YOUR INSTRUCTIONS: Scan each line of the records for the word "OMat" and extract the ones that have it.

DATA FOR REVIEW:
*** Begin section ***

{"formula": "ScCoBC", "sg": "Pmm2", "case": "(1,1) superlattice", "xc": "PBEsol", "E_f [eV/atom]": -0.4}
{"formula": "ZrScCu4Ag6", "sg": "Pmn2_1", "case": "(2,2) superlattice", "xc": "r2SCAN", "E_f [eV/atom]": 0.0}
{"formula": "Sn2Ge2SSe3", "sg": "Pm", "case": "2 + 2 superlattice", "xc": "r2SCAN+rVV10", "ρ [g/cm3]": 5.422, "average nearest-neighbor distance [Å]": 2.581, "length of lattice vector a [Å]": 4.572, "lattice constant b [Å]": 3.913, "cell length c [Å]": 11.16, "β angle of the conventional unit cell [°]": 90.01}
{"formula": "NbRu2Ti", "sg": "P4/mmm", "xc": "r2SCAN", "computed band gap [eV]": 0.0}
{"formula": "Ag2CuNi", "sg": "Cmm2", "case": "2 + 2 superlattice", "xc": "PET-OMat-S (machine-learned potential)", "E_f [eV/atom]": 0.1}
{"formula": "Fe6RuIr", "sg": "P-6m2", "case": "(1,1) superlattice", "xc": "SevenNet-0 (machine-learned potential)", "G_Hill [GPa]": 42.38, "isotropic Young's modulus in the Voigt–Reuss–Hill (VRH) scheme [GPa]": 116.3, "highest Γ-point phonon frequency of the simulation cell [cm⁻¹]": 280.9, "VRH Poisson's ratio": 0.372, "isotropic aggregate V_P [km/s]": 4.369, "shear sound speed (polycrystalline) [km/s]": 1.975}
{"formula": "cubic LaAlO3", "sg": "Pm-3m", "xc": "rSCAN", "remark": "doubtful", "hole effective mass m_h* harmonically averaged over directions [m_e]": 0.926}
{"formula": "Fe4Al3Si", "sg": "P4/mmm", "xc": "PBEsol+DMFT", "computed band gap [eV]": 0.0}
{"formula": "HfCoPdIn", "sg": "P4/nmm", "xc": "PBEsol", "E_f [eV/atom]": -0.5}
{"formula": "LaYIr2As2", "sg": "Imm2", "case": "(1,1) superlattice", "xc": "MS0", "V/N [Å3/atom]": 21}
{"formula": "BiSeCl (bismuth selenochloride)", "sg": "P6_3mc", "xc": "rev-vdW-DF2", "C44 [GPa]": 10.24, "VRH Poisson's ratio": 0.270}
{"formula": "Nb2RuCo3", "sg": "R-3m", "xc": "PET-OMat-S (machine-learned potential)", "bulk modulus B_0 [GPa]": 224}
{"formula": "TiSnSe2S2", "sg": "P2/m", "case": "(2,2) superlattice", "xc": "HSE06+D3(BJ)", "remark": "doubtful: it includes the strain energy of another functional's geometry", "E_f [eV/atom]": -0.9}
{"formula": "LiYbAg2Sb2", "sg": "P-3m1", "xc": "MS0", "remark": "doubtful: it includes the strain energy of another functional's geometry", "E_f [eV/atom]": -0.5}
{"formula": "EuAgAs", "sg": "P63/mmc", "lab value": "saturation moment per atom = 2.217 μB (single crystal, in a saturating field, in the basal plane, 2 K, dc magnetization at 9 T)", "xc": "PBEsol", "net magnetization [μ_B/atom]": 2.3}
{"formula": "Hf2Pd2Ni2ZnGa", "sg": "P-4m2", "case": "(1,1) superlattice", "xc": "MS2", "remark": "doubtful: it includes the strain energy of another functional's geometry", "E_f [eV/atom]": -0.6}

*** End section ***

TASK OUTPUT:
{"formula": "Ag2CuNi", "sg": "Cmm2", "case": "2 + 2 superlattice", "xc": "PET-OMat-S (machine-learned potential)", "E_f [eV/atom]": 0.1}
{"formula": "Nb2RuCo3", "sg": "R-3m", "xc": "PET-OMat-S (machine-learned potential)", "bulk modulus B_0 [GPa]": 224}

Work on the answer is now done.